My question for fellow conservatives: Do you trust this man?
Do you trust Hank Paulson’s judgment?
Listen to what he said about the subprime crisis in April 2007:
U.S. Treasury Secretary Henry Paulson said…the housing market correction appears to be at or near its bottom and that troubles in the subprime mortgage market will not likely spread throughout the economy.
“We’ve clearly had a big correction in the housing market. Retail housing was growing for some time at a level that was not sustainable,” Paulson said in a speech to The Committee of 100, a business group in New York promoting better Chinese relations.
“I don’t see (subprime mortgage market troubles) imposing a serious problem. I think it’s going to be largely contained,” he added.
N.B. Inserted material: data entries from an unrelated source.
ML estimates for known or invented materials (not first-principles results).

formula; space group; system; functional; remark; result
Zr₂Ni/diamond(111) interface; -; -; ML-r²SCAN; -; energy per unit interface area 2.4 J/m^2
Ti₃Au/Ga₂AsSb(110) interface; -; -; ML-r2SCAN with HSE06 band edges; this method failed a lab check; electron injection barrier 0.1 eV
AuZn/SiGe(110) interface; -; -; ML-r2SCAN with HSE06 band edges; this method failed a lab check; electron injection barrier 0.9 eV
interface of barium titanate with lanthanum scandate on KTaO₃(001); -; -; an ML model of a dielectric-dependent hybrid + spin-orbit coupling; this method failed a lab check; valence band step from the second layer to the first layer 0.2 eV
monolayer Sb2Te3 on TiC(100); -; -; ML-r2SCAN+rVV10; -; unrelaxed work of separation W_sep 0.5 J/m^2
interface of gallium antimonide with In₀.₄₃₇₅Al₀.₅₆₂₅As₀.₅Sb₀.₅ on AlAs₀.₂₅Sb₀.₇₅(001); -; -; ML-HSE06 + spin-orbit coupling; this method failed a lab check; valence band step from the second layer to the first layer 0.5 eV
β-Al1.5In0.25Ga0.25O3/β-AlGaO3 on β-AlIn0.5Ga0.5O3(001); -; -; an ML model of a dielectric-dependent hybrid + spin-orbit coupling; this method failed a lab check; conduction band step from the first layer to the second layer 0.0 eV
C6H8N4O4; Cc; -; ML-r2SCAN+rVV10; -; CBM effective mass 6 m0
a-Si₀.₇Mg₀.₂₃Ti₀.₀₇O₁.₁₂N₀.₄₃; -; -; an ML model of a learned potential; -; density 2.7 g/cm³
amorphous alumina with a crystalline cadmium overlayer; -; -; ML-r²SCAN; a learned potential made the glass; unrelaxed work of separation 0.4 J/m^2
orthorhombic Sr₃Cu₂O₅; No. 71; -; ML-r2SCAN and HSE06; -; static k value 12
tetragonal GaVO₄; No. 82; vacancy on the O sublattice (v_O), defect formation energy minimized over growth conditions; ML-r2SCAN with HSE06 band edges; further charges may be stable; defect formation energy at mid-gap 2.7 eV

Values estimated by a neural network for materials that may not exist (not calculations).

When MAX-phase Ti2AlN(0001)/SiO2(001) [P4_12_12] is calculated with ML-r²SCAN+rVV10 (remark: this method failed a lab check), the interfacial work of separation is 3.2 J/m2.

Listen to what he said about the subprime crisis in May 2007:
JIM LEHRER: One final question, and a third subject. How worried are you about the slump, so-called slump in the housing market in the United States right now? And what kind of damage, if any, is it doing to the economy?
HENRY PAULSON: Well, let me say this. As you’ve pointed out, we’ve had a major housing correction in the U.S. The U.S. economy had been growing at a rate that was unsustainable and, in housing, it had clearly been growing at a rate for a number of years.
That correction was inevitable; that correction has now been significant. We think it is near the bottom. It will take a while to work its way through the system. Fortunately for us, we have a very diverse, healthy economy. There are other things that are positive that are offsetting that.
…So my very strong view is that we are near the bottom and that this will be contained as — the housing will be contained, and we’re fortunate that we have a diverse, healthy economy.
Listen to what he said about the subprime crisis in August 2007 while on a trip to Beijing (more on Paulson’s ChiCom ties in a moment):
Treasury Secretary Henry Paulson said on Wednesday the repricing of credit risk was hitting financial markets, but U.S. subprime mortgage fallout remained largely contained due to the strongest global economy in decades.
Speaking to reporters in Beijing, where he ran into stiff resistance in persuading Chinese officials to let the yuan strengthen more quickly, Paulson said markets were unwinding excesses in U.S. mortgage and leveraged buyout financing.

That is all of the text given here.